Are you Thinking about Buying a Website?

By | January 21, 2009

If you are considering buying a website, there are many issues that you will eventually factor into your final decision. The journey to this final decision will be filled with many smaller decisions, issues, and considerations. When you begin this process, you will face the decision of whether you should build your own website or purchase an existing site. Each option has advantages and your decision will depend on your own individual preferences, budget, skills, and long-term goals. If you find a website that has targeted traffic for a product or service you already produce or sell, your decision might become somewhat easier to make. Although a website that is only tangentially related to your products or services might not be enticing enough to assist you in your decision-making process, a website with the kind of targeted traffic you desire holds a degree of attraction for many individuals or businesses who are seeking websites.

For example, if you make custom greeting cards and are considering purchasing a website, you might come across one website available for sale that is used to sell stationery, another that offers writing services, and a third deals with making greeting cards to customer specifications. The stationery-selling site might appeal to you initially; you might rationalize that at least visitors to the site are interested in stationery and therefore might be receptive to the idea of custom greeting cards. The writing services option might also appeal to you given that you write the verse for each card; you might view the traffic to the site as a potential new customer base. But just when you are trying to figure out which one might make the most sense for you and your business, you find the perfect match: a site that offers greeting cards customized per the customer’s order.
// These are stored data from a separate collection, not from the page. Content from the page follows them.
Simulation summary

We ran DFT (r2SCAN) on a neutral S vacancy (next to 4 Mo) in Mo6SbS8 in R-3 (30-atom cell) and found that its average DOS within approximately ±0.4 eV of the Fermi level is 0.422 states/eV per atom.
We ran PBE+D3(BJ) on a neutral Ga vacancy in Au4Al5Ga3 in P-43m (24-atom cell) and found that its average DOS within approximately ±0.4 eV of the Fermi level is 0.351 states/eV per atom.
When a neutral Te antisite on the Se site (site 3 of 3) in trigonal Hf4Se3Te5 in P3m1, no. 156 (calculated in a cell of 36 atoms) is calculated with PBE+D3(BJ), the average DOS within approximately ±0.4 eV of the Fermi level is 0.251 states/eV per atom.
When orthorhombic Ta3CN2 in Amm2, no. 38 is calculated with DFT (PBEsol), the average DOS within approximately ±0.4 eV of the Fermi level is 0.252 states/eV per atom.
We ran DFT (PBEsol) on Nb substituting for Mo (site 1 of 3) in TiMoN2 in P-6 (11.1% Nb) and found that its average DOS within approximately ±0.4 eV of the Fermi level is 0.197 states/eV per atom.
We ran DFT (PBE) on a neutral Ge-on-Pt antisite in PtPd3Ge4 in Pm (32-atom cell) and found that its average DOS within approximately ±0.4 eV of the Fermi level is 0.344 states/eV per atom.
When a neutral W antisite on the Ir site in orthorhombic NbWIr2O8 in Cmmm, no. 65 (calculated in a cell of 24 atoms) is calculated with optB88-vdW (remark: doubtful), the average DOS within approximately ±0.4 eV of the Fermi level is 0.367 states/eV per atom.
When MoReS2Te2 in Imm2 is calculated with rev-vdW-DF2, the average DOS within approximately ±0.4 eV of the Fermi level is 0.412 states/eV per atom.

First-principles data

1. Ba3Zr2S7 (space group I4/mmm): r2SCAN+rVV10 magnetic moment 0.00 Bohr magnetons per atom
2. LuCu2Ge2 (space group I4/mmm): phonons alone in PBEsol, at 300 K electron mean free path λ (300 K) 15.9 nm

Cu1 Sn6 Y2 [Cmmm, No. 65] was studied in r²SCAN, where its width of hyperbolic range equals 0.00 eV and its mean interband ε2 from 800 to 2500 nm equals 51.
Fr2PbPoSe [P21/m] was studied in r²SCAN+rVV10, where its electrons per atom (filled shells, Pb 6s) equals 1.8, its band centre from the valence band top (filled shells, Pb 6s) equals -7.53 eV, its electrons per atom (filled shells, Pb 6p) equals 2.0, its electrons per atom (filled shells, Po 6p) equals 4.7, its band centre from the valence band top (filled shells, Po 6p) equals -1.05 eV and its electrons per atom (filled shells, Se 4p) equals 5.0.
LiCaNpN3 [P21/m] was studied in r²SCAN, where its volume equals 14.3 Å³ per atom.
Ba1 O1 S1 Zn1 [P3m1, No. 156] was studied in r²SCAN, where its field gradient Vzz (S) equals -7.55 ×10²¹ V/m², its field gradient's asymmetry (S) equals 0.00, its quadrupole coupling size (S) equals 12.7 MHz and its highest NQR line (S) equals 6.34 MHz.
Within r²SCAN, Ca1 Cl1 Eu1 N1 [R3m, No. 160] is found to have a mean Bader basin volume (Ca) of 13.0 Å³, a mean Bader basin volume (Eu) of 19.9 Å³, a mean Bader basin volume (N) of 19.2 Å³ and a mean Bader basin volume (Cl) of 28.0 Å³.
Within r²SCAN, Y2Pt4Ga3Si [P-4m2] is found to have a nearest neighbours (Pt–Ga) of 2.45 Å, a nearest neighbours (Pt–Si) of 2.47 Å and a nearest neighbours (Y–Pt) of 3.16 Å.
Within r²SCAN, Ba2 Ge1 O4 [P2₁/c, No. 14] is found to have a field gradient Vzz (Ge) of 2.69 ×10²¹ V/m², a field gradient's asymmetry (Ge) of 0.54, a quadrupole coupling size (Ge) of 12.7 MHz and a highest NQR line (Ge) of 2.07 MHz.
Pd8 Sb1 Si2 [C2/m, No. 12] was studied in r²SCAN, where its interband ε2 (3 eV) equals 11 and its interband ε2 (5 eV) equals 6.0.
Al3 Co1 V12 [Pmmm, No. 47] was studied in r²SCAN, where its mean Bader basin volume (V) equals 12.7 Å³, its mean Bader basin volume (Co) equals 16.3 Å³ and its mean Bader basin volume (Al) equals 14.4 Å³.
Within r²SCAN, Ge3 La2 Pt4 Y1 [P4̄m2, No. 115] is found to have a mean interband ε2 from 800 to 2500 nm of 26.
Cs4GaBr7 [C2] was studied in r²SCAN+rVV10, where its nearest neighbours (Ga–Br) equals 2.33 Å and its nearest neighbours (Cs–Br) equals 3.44 Å.
Se1 Sn1 Y2 [I4₁/amd, No. 141] was studied in HSE, where its theoretical band gap equals 0.00 eV.
Ba2 Fe1 O6 W1 [R3̄m, No. 166] was studied in r²SCAN+U, where its mean Bader basin volume (Ba) equals 22.3 Å³, its mean Bader basin volume (Fe) equals 8.9 Å³, its mean Bader basin volume (W) equals 8.4 Å³ and its mean Bader basin volume (O) equals 13.0 Å³.
Within r²SCAN, La2MnRh4As3 [P-4m2] is found to have a hydrostatic bulk modulus of 139 GPa.
B4 O12 Sb2 Sr1 [C2/c, No. 15] was studied in r²SCAN, where its theoretical band gap equals 4.29 eV.
Within r²SCAN, NiIr3Sb8 [P2/m] is found to have a volume of 22.4 Å³ per atom.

- LaNiPoO6 in C2, No. 5: r²SCAN+U m*_h (3° off [10−1]) 3.1 m0, m*_h (4° off [101]) 5.0 m0, effective hole mass parallel to b 5.9 m0
- KLi2As in Pmmn, No. 59: GW (G₀W₀@r²SCAN) calculated E_g 1.91 eV
- TbErGeBr2 in P3m1, No. 156: r²SCAN+rVV10 shifted to the HSE06 gap refractive index for 589 nm light polarised normal to the c axis 2.40, index of refraction along c at a wavelength of 589 nm 3.11
- Ba6P2I3Br in C2/m, No. 12: r²SCAN+rVV10 ħω_p 2.85 eV, Fermi-surface rms average of v_F 5.48 ×10⁵ m/s, resistivity–mean free path product (ρλ) 34.2 ×10⁻¹⁶ Ω m², lowest Drude plasma frequency 2.60 eV, ħω_p (max) 3.00 eV, ρ_0λ along the best axis 31.3 ×10⁻¹⁶ Ω m²
- RbFe(HPO3)2 in P63mc, No. 186: r²SCAN+U net spin moment 0.00 Bohr magnetons per atom
- Ba3Sr2CaO6 in C2/m, No. 12: r2SCAN shear modulus G 46.9 GPa, elastic modulus 119 GPa, transverse contraction ratio 0.27, calculated density 5.40 g/cc, bulk modulus (K) 84.7 GPa, universal anisotropic index 0.04
- BaSrAg in I4mm, No. 107: r2SCAN ε_1 at 633 nm -8.0, imaginary part of the relative permittivity at 633 nm 9.1
- AgZn4In in F-43m, No. 216: r2SCAN average volume of silver atoms by Bader partitioning 19.4 Å3, average volume of zinc atoms by Bader partitioning 14.7 Å3, average volume of indium atoms by Bader partitioning 20.3 Å3
- AgSn2Sb in R-3m, No. 166: r²SCAN+rVV10 reflectance at 450 nm 82 %, reflectance at 550 nm 81 %, reflectance at 633 nm 79 %, reflectance at 650 nm 79 %
- Cu3CrS4 in P-43m, No. 215: r2SCAN bulk modulus K 45 GPa
- Gd2W2O9 in P-1, No. 2: r2SCAN m_h* (16° from b) 2.5 m0, effective mass of holes at 16° to the bc-plane normal 8.4 m0
- Ba2YAlS5 in Cmc21: r²SCAN+rVV10 CBM effective mass 0.50 m0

Crystal, Case, Theory, Remark, Solution energy (against a free Ga atom) [eV]
an extra Ga atom in amorphous AlN, "charge 0, mean over cells' lowest sites", HSE06 on r2SCAN geometries, not checked against measurements; a learned potential made the glass; charge or spin leaves the guest in some cells, -0.66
Sc6CoPtCu4 (C2/m, monoclinic)
functional: HSE06
formation energy: -0.45 eV per atom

Given a scenario like this one, your choice would be easy. Some decisions are not so straightforward and may involve a good deal more rationalizing, forecasting, predicting, hypothesizing, and good old guessing. The key is to find the site that most closely matches your product or service, as well as your philosophy. When you find the site that seems right for you, consider all contingencies before you make a final decision. The site’s targeted traffic will become your targeted traffic.